Your objective: Set down the entries below once more, precisely as they stand.

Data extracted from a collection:

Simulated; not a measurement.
{"formula": "ScMg5", "space_group": "C2/m", "property": "electric field gradients and quadrupole couplings", "method": {"name": "r²SCAN", "program": "dft", "known_error": "In our tests on 74 crystals, 83 quadrupole couplings of various elements lay typically 10% from the measured ones, and within 25% four times in five, though small ones can be far off."}, "notes": ["The gradients are for atoms at rest. Vzz is the tensor's principal value of largest size. A coupling is the size of eQVzz/h, for the isotope's tabulated quadrupole moment Q (Stone, IAEA, INDC(NDS)-0833, 2021). A site's number counts its element's sites in the structure's order."], "caution": "Some of these results are doubtful; see the notes after them.", "values": {"sites": {"Sc": {"Vzz_1e21_V_per_m2": -2.04, "asymmetry": 0.5, "Vzz_axis": "along b", "isotope": "45Sc", "quadrupole_coupling_size_MHz": 10.8, "highest_NQR_line_MHz": 2.26}, "Mg1": {"Vzz_1e21_V_per_m2": -0.96, "asymmetry": 0.87, "isotope": "25Mg", "quadrupole_coupling_size_MHz": 4.62, "highest_NQR_line_MHz": 1.25}, "Mg2": {"Vzz_1e21_V_per_m2": 0.49, "asymmetry": 0.01, "isotope": "25Mg", "quadrupole_coupling_size_MHz": 2.34, "highest_NQR_line_MHz": 0.703}, "Mg3": {"Vzz_1e21_V_per_m2": -0.57, "asymmetry": 0.2, "isotope": "25Mg", "quadrupole_coupling_size_MHz": 2.73, "highest_NQR_line_MHz": 0.813}}}, "structure": {"cell": {"a": 11.67, "b": 3.612, "c": 6.823, "beta": 107.58}, "sites": [["Sc", "2a", 0, 0, 0], ["Mg", "2c", 0, 0, 0.5], ["Mg", "4i", 0.3293, 0, 0.6669], ["Mg", "4i", 0.3307, 0, 0.1643]], "relaxed_in": "r²SCAN", "starting_structure": "a calculated one from the Alexandria database"}, "ground_state": {"method": "r²SCAN", "program": "dft", "energy_above_hull_meV_per_atom": 23, "magnetic_order": "none"}, "notes_on_the_results": {"notes": ["At Mg1, Mg2 and Mg3, a coarser mesh of k-points may change the gradient by up to a quarter, or by 0.04 × 10²¹ V/m² where it is small.", "Where the asymmetry is near 1, Vzz's sign and axis say little.", "The remaining notes are on the crystal's structure and ground state.", "Another structure of this formula, one from Alexandria in space group Cmmm, lies 14 meV per atom below the crystal."]}, "run_times": {"this_property": ["r²SCAN single point with electric field gradients, 2 runs (6 atoms): 13 s (1,470 k-points) and 20 s (3,159 k-points) on 16 vCPUs (Intel Xeon)."]}}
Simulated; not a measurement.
{"formula": "Ca3Co4Ga4", "space_group": "I-43m", "property": "plasma frequency and Fermi velocity", "method": {"name": "r²SCAN", "program": "The DFT code and BoltzTraP2 26.3.1", "known_error": "In our tests on 28 metals, its plasma frequencies missed the measured ones by 13% in the median and were mostly too high, most of all in the magnets Fe and FeSn, at 1.7 and 2.6 times the measured."}, "notes": ["BoltzTraP2 interpolated the bands from 1136 irreducible k-points. The sums over the Fermi surface are at 300 K, without spin–orbit coupling, averaged over magnetic domains. The plasma frequency is Drude's, unscreened. All electrons are taken to have one mean free path λ, which isn't calculated. Correlations that make electrons heavier are left out.", "These are the figures of the magnetic order that is given, and can change much with that order.", "The remaining notes are on the crystal's structure and ground state.", "r²SCAN puts the magnetic metals Cr, Fe and Co too low in energy beside many of their compounds, so one that has been made can seem unstable, most of all where that element is among its competing phases.", "r²SCAN can give a metal moments that are too large, or that the real one lacks, and can choose the wrong order."], "caution": "Some of these results are doubtful; see the notes after them.", "structure": {"cell": {"a": 7.376}, "sites": [["Ca", "6b", 0, 0.5, 0.5], ["Co", "8c", 0.1168, 0.1168, 0.1168], ["Ga", "8c", 0.301, 0.301, 0.301]], "relaxed_in": "r²SCAN", "starting_structure": "a calculated one, made by putting other elements into a structure from the Materials Project or the Crystallography Open Database and relaxing it with the learned potential PET-OMat"}, "values": {"plasma_frequency_eV": 1.25, "rms_fermi_velocity_1e5_m_per_s": 2.14, "resistivity_times_mean_free_path_1e-16_ohm_m2": 73.2}, "ground_state": {"method": "r²SCAN", "program": "dft", "energy_above_hull_meV_per_atom": 72, "magnetic_order": "antiferromagnetic"}, "notes_on_the_results": {"notes": ["On their own k-mesh, these sums have 0.24 states per eV and atom at the Fermi level.", "In this method it has few carriers, whose number rests on a slight overlap of the bands, so these figures are only rough.", "The remaining notes are on the crystal's structure and ground state.", "In its magnetic order, a distortion strains the crystal by up to 0.9% and shifts atoms by up to 0.07 Å, which is averaged out in the structure that is given."]}, "run_times": {"this_property": ["r²SCAN single point with band energies, 8 runs (11 atoms, 8×8×8 k-mesh, spin-polarised): from 27 s (bands at 95 k-points) to 2.1 min (bands at 320 k-points) on 16 vCPUs, summing to 8.9 min.", "BoltzTraP2, band interpolation and Boltzmann transport, 4 runs (11 atoms, 12 bands): from 7 s (95 irreducible k-points) to 15 s (1,136 irreducible k-points) on 4 vCPUs (AMD EPYC), summing to 38 s.", "Together these used 2.4 vCPU-hours."]}}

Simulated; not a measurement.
{"formula": "AgPbF4", "space_group": "I4/mcm", "property": "altermagnetism and spin splitting", "method": {"name": "r²SCAN", "program": "dft", "known_error": "Its classing of a given order agreed with a second analysis for all 137 antiferromagnets in our tests, so it is as sure as the calculated order and structure."}, "notes": ["These values belong to the calculated collinear order, which may well not be the real one, and another order would have others.", "The values leave out spin–orbit coupling.", "The remaining notes are on the crystal's structure and ground state.", "r²SCAN can choose the wrong magnetic order, or give one to a crystal that really has none."], "caution": "The crystal's structure or ground state is in some doubt; see the notes after the results.", "structure": {"cell": {"a": 5.794, "c": 11.323}, "sites": [["Ag", "4d", 0, 0.5, 0], ["Pb", "4a", 0, 0, 0.25], ["F", "16l", 0.1869, 0.6869, 0.1271]], "relaxed_in": "r²SCAN", "starting_structure": "a calculated one, made by putting other elements into a structure from the Materials Project or the Crystallography Open Database and relaxing it with the learned potential PET-OMat"}, "values": {"is_altermagnet": false, "largest_spin_moment_within_a_sphere_μB": 0.56, "best_other_order_less_best_altermagnet_meV_per_magnetic_atom": -5.2}, "ground_state": {"method": "r²SCAN", "program": "dft", "energy_above_hull_meV_per_atom": 0, "magnetic_order": "antiferromagnetic"}, "notes_on_the_results": {"notes": ["In the calculated order, spins are opposed in half of the Ag–Ag pairs at 4.10 Å and in none at 5.66 Å. The real crystal's pattern can be another.", "It isn't an altermagnet, since a translation takes one spin's atoms to the other's, which makes the two spins' bands the same at every k-point. Of the orders that were searched, the best altermagnet lies 5.2 meV per Ag higher. That compares the best order of each sort on the structure and k-points of the search's rougher runs, and so leaves out what each gains by relaxing.", "The remaining notes are on the crystal's structure and ground state.", "Without a U, the gap in r²SCAN of a compound with moments on an open d shell can be several times too narrow."]}}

Response to this task:
Simulated; not a measurement.
{"formula": "ScMg5", "space_group": "C2/m", "property": "electric field gradients and quadrupole couplings", "method": {"name": "r²SCAN", "program": "dft", "known_error": "In our tests on 74 crystals, 83 quadrupole couplings of various elements lay typically 10% from the measured ones, and within 25% four times in five, though small ones can be far off."}, "notes": ["The gradients are for atoms at rest. Vzz is the tensor's principal value of largest size. A coupling is the size of eQVzz/h, for the isotope's tabulated quadrupole moment Q (Stone, IAEA, INDC(NDS)-0833, 2021). A site's number counts its element's sites in the structure's order."], "caution": "Some of these results are doubtful; see the notes after them.", "values": {"sites": {"Sc": {"Vzz_1e21_V_per_m2": -2.04, "asymmetry": 0.5, "Vzz_axis": "along b", "isotope": "45Sc", "quadrupole_coupling_size_MHz": 10.8, "highest_NQR_line_MHz": 2.26}, "Mg1": {"Vzz_1e21_V_per_m2": -0.96, "asymmetry": 0.87, "isotope": "25Mg", "quadrupole_coupling_size_MHz": 4.62, "highest_NQR_line_MHz": 1.25}, "Mg2": {"Vzz_1e21_V_per_m2": 0.49, "asymmetry": 0.01, "isotope": "25Mg", "quadrupole_coupling_size_MHz": 2.34, "highest_NQR_line_MHz": 0.703}, "Mg3": {"Vzz_1e21_V_per_m2": -0.57, "asymmetry": 0.2, "isotope": "25Mg", "quadrupole_coupling_size_MHz": 2.73, "highest_NQR_line_MHz": 0.813}}}, "structure": {"cell": {"a": 11.67, "b": 3.612, "c": 6.823, "beta": 107.58}, "sites": [["Sc", "2a", 0, 0, 0], ["Mg", "2c", 0, 0, 0.5], ["Mg", "4i", 0.3293, 0, 0.6669], ["Mg", "4i", 0.3307, 0, 0.1643]], "relaxed_in": "r²SCAN", "starting_structure": "a calculated one from the Alexandria database"}, "ground_state": {"method": "r²SCAN", "program": "dft", "energy_above_hull_meV_per_atom": 23, "magnetic_order": "none"}, "notes_on_the_results": {"notes": ["At Mg1, Mg2 and Mg3, a coarser mesh of k-points may change the gradient by up to a quarter, or by 0.04 × 10²¹ V/m² where it is small.", "Where the asymmetry is near 1, Vzz's sign and axis say little.", "The remaining notes are on the crystal's structure and ground state.", "Another structure of this formula, one from Alexandria in space group Cmmm, lies 14 meV per atom below the crystal."]}, "run_times": {"this_property": ["r²SCAN single point with electric field gradients, 2 runs (6 atoms): 13 s (1,470 k-points) and 20 s (3,159 k-points) on 16 vCPUs (Intel Xeon)."]}}
Simulated; not a measurement.
{"formula": "Ca3Co4Ga4", "space_group": "I-43m", "property": "plasma frequency and Fermi velocity", "method": {"name": "r²SCAN", "program": "The DFT code and BoltzTraP2 26.3.1", "known_error": "In our tests on 28 metals, its plasma frequencies missed the measured ones by 13% in the median and were mostly too high, most of all in the magnets Fe and FeSn, at 1.7 and 2.6 times the measured."}, "notes": ["BoltzTraP2 interpolated the bands from 1136 irreducible k-points. The sums over the Fermi surface are at 300 K, without spin–orbit coupling, averaged over magnetic domains. The plasma frequency is Drude's, unscreened. All electrons are taken to have one mean free path λ, which isn't calculated. Correlations that make electrons heavier are left out.", "These are the figures of the magnetic order that is given, and can change much with that order.", "The remaining notes are on the crystal's structure and ground state.", "r²SCAN puts the magnetic metals Cr, Fe and Co too low in energy beside many of their compounds, so one that has been made can seem unstable, most of all where that element is among its competing phases.", "r²SCAN can give a metal moments that are too large, or that the real one lacks, and can choose the wrong order."], "caution": "Some of these results are doubtful; see the notes after them.", "structure": {"cell": {"a": 7.376}, "sites": [["Ca", "6b", 0, 0.5, 0.5], ["Co", "8c", 0.1168, 0.1168, 0.1168], ["Ga", "8c", 0.301, 0.301, 0.301]], "relaxed_in": "r²SCAN", "starting_structure": "a calculated one, made by putting other elements into a structure from the Materials Project or the Crystallography Open Database and relaxing it with the learned potential PET-OMat"}, "values": {"plasma_frequency_eV": 1.25, "rms_fermi_velocity_1e5_m_per_s": 2.14, "resistivity_times_mean_free_path_1e-16_ohm_m2": 73.2}, "ground_state": {"method": "r²SCAN", "program": "dft", "energy_above_hull_meV_per_atom": 72, "magnetic_order": "antiferromagnetic"}, "notes_on_the_results": {"notes": ["On their own k-mesh, these sums have 0.24 states per eV and atom at the Fermi level.", "In this method it has few carriers, whose number rests on a slight overlap of the bands, so these figures are only rough.", "The remaining notes are on the crystal's structure and ground state.", "In its magnetic order, a distortion strains the crystal by up to 0.9% and shifts atoms by up to 0.07 Å, which is averaged out in the structure that is given."]}, "run_times": {"this_property": ["r²SCAN single point with band energies, 8 runs (11 atoms, 8×8×8 k-mesh, spin-polarised): from 27 s (bands at 95 k-points) to 2.1 min (bands at 320 k-points) on 16 vCPUs, summing to 8.9 min.", "BoltzTraP2, band interpolation and Boltzmann transport, 4 runs (11 atoms, 12 bands): from 7 s (95 irreducible k-points) to 15 s (1,136 irreducible k-points) on 4 vCPUs (AMD EPYC), summing to 38 s.", "Together these used 2.4 vCPU-hours."]}}

Simulated; not a measurement.
{"formula": "AgPbF4", "space_group": "I4/mcm", "property": "altermagnetism and spin splitting", "method": {"name": "r²SCAN", "program": "dft", "known_error": "Its classing of a given order agreed with a second analysis for all 137 antiferromagnets in our tests, so it is as sure as the calculated order and structure."}, "notes": ["These values belong to the calculated collinear order, which may well not be the real one, and another order would have others.", "The values leave out spin–orbit coupling.", "The remaining notes are on the crystal's structure and ground state.", "r²SCAN can choose the wrong magnetic order, or give one to a crystal that really has none."], "caution": "The crystal's structure or ground state is in some doubt; see the notes after the results.", "structure": {"cell": {"a": 5.794, "c": 11.323}, "sites": [["Ag", "4d", 0, 0.5, 0], ["Pb", "4a", 0, 0, 0.25], ["F", "16l", 0.1869, 0.6869, 0.1271]], "relaxed_in": "r²SCAN", "starting_structure": "a calculated one, made by putting other elements into a structure from the Materials Project or the Crystallography Open Database and relaxing it with the learned potential PET-OMat"}, "values": {"is_altermagnet": false, "largest_spin_moment_within_a_sphere_μB": 0.56, "best_other_order_less_best_altermagnet_meV_per_magnetic_atom": -5.2}, "ground_state": {"method": "r²SCAN", "program": "dft", "energy_above_hull_meV_per_atom": 0, "magnetic_order": "antiferromagnetic"}, "notes_on_the_results": {"notes": ["In the calculated order, spins are opposed in half of the Ag–Ag pairs at 4.10 Å and in none at 5.66 Å. The real crystal's pattern can be another.", "It isn't an altermagnet, since a translation takes one spin's atoms to the other's, which makes the two spins' bands the same at every k-point. Of the orders that were searched, the best altermagnet lies 5.2 meV per Ag higher. That compares the best order of each sort on the structure and k-points of the search's rougher runs, and so leaves out what each gains by relaxing.", "The remaining notes are on the crystal's structure and ground state.", "Without a U, the gap in r²SCAN of a compound with moments on an open d shell can be several times too narrow."]}}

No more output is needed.